The following was part of an address I made at the Black Management Forum’s (BMF) Young Professionals’ (YP) enterprise development summit in April 2014. It has been adapted for the purposes of this blog.
In 2013, 73 million young people will be unemployed.
425 million young women and men will join the labour force between 2016 and 2030. That means the world will need about half a billion jobs by then. These are statistics by the Secretary General of the United Nations, Ban KinMoon who made remarks on Entrepreneurship for Development.
He further said that to help meet this challenge, we should encourage, educate and empower young entrepreneurs. He said, we need to make a shift from talking about creating jobs for youth to talking about inventing jobs by youth.
There are numerous discussions taking place around the world with young entrepreneurs on entrepreneurship for development.
In a Forbes article by Bryan Silverman, the founder of Star Toilet Paper a young entrepreneur himself. Silverman gave the following the advice was given to young graduates on entrepreneurship;
You are part of the generation of change, and you MUST be the catalysts. It doesn’t matter if you are your the boss of your one person company, if you decided to join a startup or small business of 10-50 employees or if you work for a company with thousands of employees. You can either be a fly on the wall and spend your 2 – 5 years at the company as someone who just completes their work or you can be the one who creates the bottom-up change necessary to innovate the company to become the best in the business.

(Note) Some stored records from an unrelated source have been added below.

Relaxed structures: MgSnIn4S8

One point defect at a time was put into MgSnIn4S8: S vacancy (next to 4 In); S vacancy (next to 2 In, 1 Mg and 1 Sn). The perfect cell has 28 atoms. Its lattice was held, and the atoms relaxed.

MgSnIn4S8 (R3m), relaxed in r2SCAN:
{"group": "R3m", "cell": {"a": 7.794, "c": 18.945}, "sites": [["In", "3a", 0, 0, 0.7602], ["In", "9b", 0.0071, 0.5035, 0.8796], ["Mg", "3a", 0, 0, 0.9999], ["S", "3a", 0, 0, 0.1341], ["S", "3a", 0, 0, 0.6228], ["S", "9b", 0.0152, 0.5076, 0.1363], ["S", "9b", 0.1707, 0.3414, 0.9534], ["Sn", "3a", 0, 0, 0.3749]]}

MgSnIn4S8 (R3m), relaxed in PBEsol:
{"group": "R3m", "cell": {"a": 7.765, "c": 18.784}, "sites": [["In", "3a", 0, 0, 0.7597], ["In", "9b", 0.0066, 0.5033, 0.8796], ["Mg", "3a", 0, 0, 0.0004], ["S", "3a", 0, 0, 0.1347], ["S", "3a", 0, 0, 0.6219], ["S", "9b", 0.0165, 0.5083, 0.1357], ["S", "9b", 0.1712, 0.3425, 0.9541], ["Sn", "3a", 0, 0, 0.3752]]}

A neutral S vacancy (next to 4 In) in MgSnIn4S8 (R3m), 28-atom cell, relaxed in r2SCAN:
27
Lattice="-7.7939 0 0 -3.8969 6.7497 0 3.8969 2.2499 -12.6302" pbc="T T T"
Mg -3.897 2.25 -12.533
S -1.878 3.415 -11.721
S 1.878 3.415 -11.721
S 0 6.669 -11.721
S -3.897 6.75 -11.636
In 0 2.26 -10.272
In -5.854 5.62 -10.272
In -1.94 5.62 -10.272
S 0 4.5 -8.859
S -3.897 4.632 -8.741
S -5.731 7.808 -8.741
S -2.063 7.808 -8.741
Sn -3.897 6.75 -7.313
In -3.897 2.25 -7.109
Mg 0 4.5 -6.387
S 0 2.07 -5.674
S -5.69 5.715 -5.674
S -2.104 5.715 -5.674
In -5.924 1.08 -4.068
In -1.87 1.08 -4.068
In -3.897 4.59 -4.068
S -5.8 3.349 -2.886
S -1.993 3.349 -2.886
S -7.794 6.802 -2.886
S -3.897 6.75 -2.564
In -7.794 4.5 -1.702
Sn -3.897 2.25 -0.854

A neutral S vacancy (next to 4 In) in MgSnIn4S8 (R3m), 28-atom cell, relaxed in PBEsol:
27
Lattice="-7.7653 0 0 -3.8826 6.7249 0 3.8826 2.2416 -12.5227" pbc="T T T"
Mg -3.883 2.242 -12.426
S -1.864 3.407 -11.632
S 1.864 3.407 -11.632
S 0 6.635 -11.632
S -3.883 6.725 -11.561
In 0 2.255 -10.188
In -5.835 5.598 -10.188
In -1.93 5.598 -10.188
S 0 4.483 -8.786
S -3.883 4.603 -8.678
S -5.72 7.786 -8.678
S -2.045 7.786 -8.678
Sn -3.883 6.725 -7.261
In -3.883 2.242 -7.023
Mg 0 4.483 -6.317
S 0 2.065 -5.618
S -5.671 5.693 -5.618
S -2.095 5.693 -5.618
In -5.902 1.076 -4.036
In -1.864 1.076 -4.036
In -3.883 4.573 -4.036
S -5.781 3.338 -2.837
S -1.984 3.338 -2.837
S -7.765 6.774 -2.837
S -3.883 6.725 -2.543
In -7.765 4.483 -1.683
Sn -3.883 2.242 -0.871

A neutral S vacancy (next to 2 In, 1 Mg and 1 Sn) in MgSnIn4S8 (R3m), 28-atom cell, relaxed in r2SCAN:
27
Lattice="-7.7939 0 0 -3.8969 6.7497 0 3.8969 2.2499 -12.6302" pbc="T T T"
S -4.282 6.972 -12.306
S -1.627 3.499 -11.892
S 0.053 6.409 -11.892
In -2.426 5.9 -10.894
In -0.605 2.527 -9.812
In -6.388 6.01 -9.812
S -4.308 4.676 -9.673
S -2.307 8.142 -9.673
S -0.448 4.758 -8.645
S -6.165 8.059 -8.463
In -5.068 2.926 -7.692
Sn -3.767 6.675 -7.192
Mg -7.699 4.445 -6.227
S 0.13 2.054 -5.451
S -5.611 5.61 -5.451
S -3.773 2.179 -5.299
S -1.892 5.592 -5.333
In -1.83 1.057 -4.066
In -5.72 1.063 -3.944
In -3.781 4.422 -3.944
S -1.938 3.151 -2.468
S -3.668 6.617 -2.469
S -7.595 6.852 -2.468
S -5.52 3.187 -2.391
In -7.589 4.382 -2.022
Mg -10.334 5.966 -0.354
Sn -2.956 1.707 -0.287

A neutral S vacancy (next to 2 In, 1 Mg and 1 Sn) in MgSnIn4S8 (R3m), 28-atom cell, relaxed in PBEsol:
27
Lattice="-7.7653 0 0 -3.8826 6.7249 0 3.8826 2.2416 -12.5227" pbc="T T T"
S -4.211 6.914 -12.114
S -1.582 3.463 -11.824
S 0.092 6.363 -11.824
In -2.313 5.819 -10.708
In -0.554 2.472 -9.774
In -6.301 5.968 -9.774
S -4.243 4.618 -9.483
S -2.238 8.091 -9.483
S -0.447 4.741 -8.64
S -6.074 7.99 -8.387
In -5.21 3.008 -7.504
Sn -3.771 6.66 -7.222
Mg -7.729 4.462 -6.175
S 0.1 2.073 -5.439
S -5.628 5.601 -5.439
S -3.803 2.196 -5.3
S -1.922 5.593 -5.282
In -1.844 1.065 -4.054
In -5.751 1.084 -3.929
In -3.814 4.439 -3.929
S -3.706 6.623 -2.459
S -5.492 3.171 -2.353
S -1.964 3.173 -2.442
S -7.613 6.839 -2.442
In -7.564 4.367 -1.976
Mg -10.231 5.907 -0.421
Sn -2.909 1.679 -0.295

Everyone has a dormant entrepreneurial mindset that has to be awakened. Being an entrepreneur doesn’t necessarily have a pre perquisite of starting your own business, it’s a way of thinking about how you want to take on the world. You can be an entrepreneur at your own company, or you can be an entrepreneur within a company of thousands of people-despite the fact that you may be at the bottom of the totem pole.
Here are a few mental shifts to make so you can evoke the values of entrepreneurship not only in yourself but also in others;
1. Think like a leader. Leading is about invoking a sense of confidence in those below you so everyone can lead the team forward.
2. Take risks, no matter the circumstances
3. Keep your eyes open. Prevent the problem rather than finding a solution.
4. Believe in yourself, have the guts to disrupt the status quo. If you wait until there is a problem to be solved, guess what somebody is already solving it so you are already behind the curve.
The spirit of entrepreneurship is alive in South Africa, it’s evident by looking at this room today. Let us take it forward with us into every space we occupy. It’s a state of mind, a way of doing things. The world is looking to us to bring about the changes to socio-economic problems through entrepreneurship. My question to you is, what’s your contribution?